Firestarter flames out.

There’s a curious contradiction at the heart of 1984’s Firestarter: it’s a film about uncontrollable power that feels completely restrained. Drew Barrymore illuminates the screen as Charlie, the girl with pyrokinetic abilities, but the movie around her is, frankly, a bit of a mess. It has the bones of a thriller and the nervous system of a horror movie, but lacks the musculature to make anything of them. The execution lands somewhere between a TV movie and a Tangerine Dream music video.

King’s novel is one of his more straightforward ones; a chase story embellished with government overreach, parental trauma, and the weaponisation of innocence and the film adaptation doesn’t take many liberties with the basic structure. Andy McGee (David Keith) and his daughter Charlie (Barrymore) are on the run from a shady agency known as The Shop, who want to exploit Charlie’s pyrokinetic powers for military gain, but the film mistakes fidelity to plot for faithfulness to purpose, dragging King’s narrative beats onto the screen with all the energy of a half-stubbed cigarette.

Director Mark L Lester approaches the material with the same blunt efficiency he would bring to Commando, but what worked for Schwarzenegger’s camouflaged revenge fantasy doesn’t quite translate to paranoia-laced psychic horror. Almost every performance, save perhaps for Martin Sheen’s enjoyably slippery Shop director, feels miscalibrated, with George C Scott’s casting as the assassin Rainbird, here reimagined with an eye patch, an air of cultural appropriation, and the ethics and performance subtlety of a panto villain, particularly baffling. He’s so miscast it’s almost surreal, adding to the film’s existing sins of wasting the likes of Freddie Jones and Louise Fletcher.
* * *
(Problem set)
1. Using the Firestarter review, state what The Shop wants to exploit Charlie's pyrokinetic powers for.
2. List the three things with which, according to the Firestarter review, the chase story of King's novel is embellished.

(Collected data)
* * *
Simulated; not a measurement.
{"formula": "BaSrS2", "space_group": "P4/nmm", "property": "band gap under pressure", "method": {"name": "r²SCAN+rVV10, from cells of slightly less and more volume with the shape and atoms relaxed, at 0 K", "program": "dft", "known_error": "In our tests of r²SCAN on nine mostly stiff crystals without moments, the gap's dE/d ln V was on average 1.0 eV from the measured one and its dE/dP 7 meV per GPa, though a soft crystal's error per GPa can be many times that."}, "notes": ["The remaining notes are on the crystal's structure and ground state.", "The gap in r²SCAN+rVV10 is typically 20 to 30% too narrow, by our tests."], "caution": "The crystal's structure or ground state is in some doubt; see the notes after the results.", "values": {"gap_slope_with_pressure_meV_per_GPa": -38.2, "gap_slope_with_log_volume_eV": 1.9, "least_direct_gap_slope_with_log_volume_eV": 1.9, "hydrostatic_bulk_modulus_GPa": 49.6}, "structure": {"origin_choice": 2, "cell": {"a": 4.404, "c": 12.399}, "sites": [["Ba", "2c", 0.25, 0.25, 0.1291], ["Sr", "2c", 0.25, 0.25, 0.6209], ["S", "2c", 0.25, 0.25, 0.3815], ["S", "2c", 0.25, 0.25, 0.8672]], "relaxed_in": "r²SCAN+rVV10", "starting_structure": "a calculated one from the Open Quantum Materials Database"}, "ground_state": {"method": "r²SCAN+rVV10", "program": "dft", "energy_above_hull_meV_per_atom": 25, "band_gap_eV": 2.57, "magnetic_order": "none"}, "notes_on_the_results": {"notes": ["With 2% less and more volume (steps of 0.02 in ln V), and the shape and atoms relaxed, the pressure changes by +1.04 and −0.95 GPa, which is a bulk modulus of 49.6 GPa. Each 1% of volume changes a by 0.33% and c by 0.33%.", "The r²SCAN+rVV10 gap changes by −39 meV when squeezed and by +37 meV when stretched, so dE/d ln V is 1.90 eV and dE/dP is −38.2 meV per GPa.", "The gap stays direct, so the least direct gap has nearly the same slope.", "The remaining notes are on the crystal's structure and ground state.", "Another structure of this formula, one from Alexandria in space group R-3m, lies 12 meV per atom below the crystal."]}, "run_times": {"this_property": ["r²SCAN+rVV10 relaxation in a fixed cell, 5 runs (8 atoms, 144 k-points): from 8 s (1 step) to 9 s (3 steps) on 16 vCPUs, summing to 44 s.", "r²SCAN+rVV10 single point with band energies, 3 runs (8 atoms, 36 k-points, bands at 30 k-points): 9 s each on 4 vCPUs (AMD EPYC), summing to 27 s.", "Together these used 14 vCPU-minutes."]}}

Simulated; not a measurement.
{"formula": "Na2BaMg(PO4)2", "space_group": "P-3", "property": "electric field gradients and quadrupole couplings", "method": {"name": "r²SCAN", "program": "dft", "known_error": "In our tests on 74 crystals, 83 quadrupole couplings of various elements lay typically 10% from the measured ones, and within 25% four times in five, though small ones can be far off."}, "notes": ["The gradients are for atoms at rest. Vzz is the tensor's principal value of largest size. A coupling is the size of eQVzz/h, for the isotope's tabulated quadrupole moment Q (Stone, IAEA, INDC(NDS)-0833, 2021). A site's number counts its element's sites in the structure's order.", "The remaining notes are on the crystal's structure and ground state.", "The gap in r²SCAN is typically 20 to 30% too narrow, by our tests."], "values": {"sites": {"Na": {"Vzz_1e21_V_per_m2": 0.57, "asymmetry": 0.0, "Vzz_axis": "along c (towards a neighbouring O)", "isotope": "23Na", "quadrupole_coupling_size_MHz": 1.43, "highest_NQR_line_MHz": 0.714}, "Ba": {"Vzz_1e21_V_per_m2": -10.3, "asymmetry": 0.0, "isotope": "137Ba", "quadrupole_coupling_size_MHz": 58.7, "highest_NQR_line_MHz": 29.3}, "Mg": {"Vzz_1e21_V_per_m2": 0.072, "asymmetry": 0.0, "isotope": "25Mg", "quadrupole_coupling_size_MHz": 0.346, "highest_NQR_line_MHz": 0.104}, "P": {"Vzz_1e21_V_per_m2": -1.82, "asymmetry": 0.0}, "O1": {"Vzz_1e21_V_per_m2": 8.22, "asymmetry": 0.0, "isotope": "17O", "quadrupole_coupling_size_MHz": 5.09, "highest_NQR_line_MHz": 1.53}, "O2": {"Vzz_1e21_V_per_m2": 8.59, "asymmetry": 0.01, "isotope": "17O", "quadrupole_coupling_size_MHz": 5.32, "highest_NQR_line_MHz": 1.6}}}, "structure": {"cell": {"a": 5.299, "c": 6.966}, "sites": [["Na", "2d", "1/3", "2/3", 0.3203], ["Ba", "1a", 0, 0, 0], ["Mg", "1b", 0, 0, 0.5], ["P", "2d", "1/3", "2/3", 0.7563], ["O", "2d", "1/3", "2/3", 0.9754], ["O", "6g", 0.1282, 0.3565, 0.678]], "relaxed_in": "r²SCAN", "starting_structure": "a measured one from the Crystallography Open Database"}, "ground_state": {"method": "r²SCAN", "program": "dft", "energy_above_hull_meV_per_atom": 0, "magnetic_order": "none"}, "run_times": {"this_property": ["r²SCAN single point with electric field gradients (14 atoms, 294 k-points): 11 s on 4 vCPUs (AMD EPYC)."]}}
* * *
(Responses to the tasks)
1. Military gain.

2. Government overreach, parental trauma, and the weaponisation of innocence.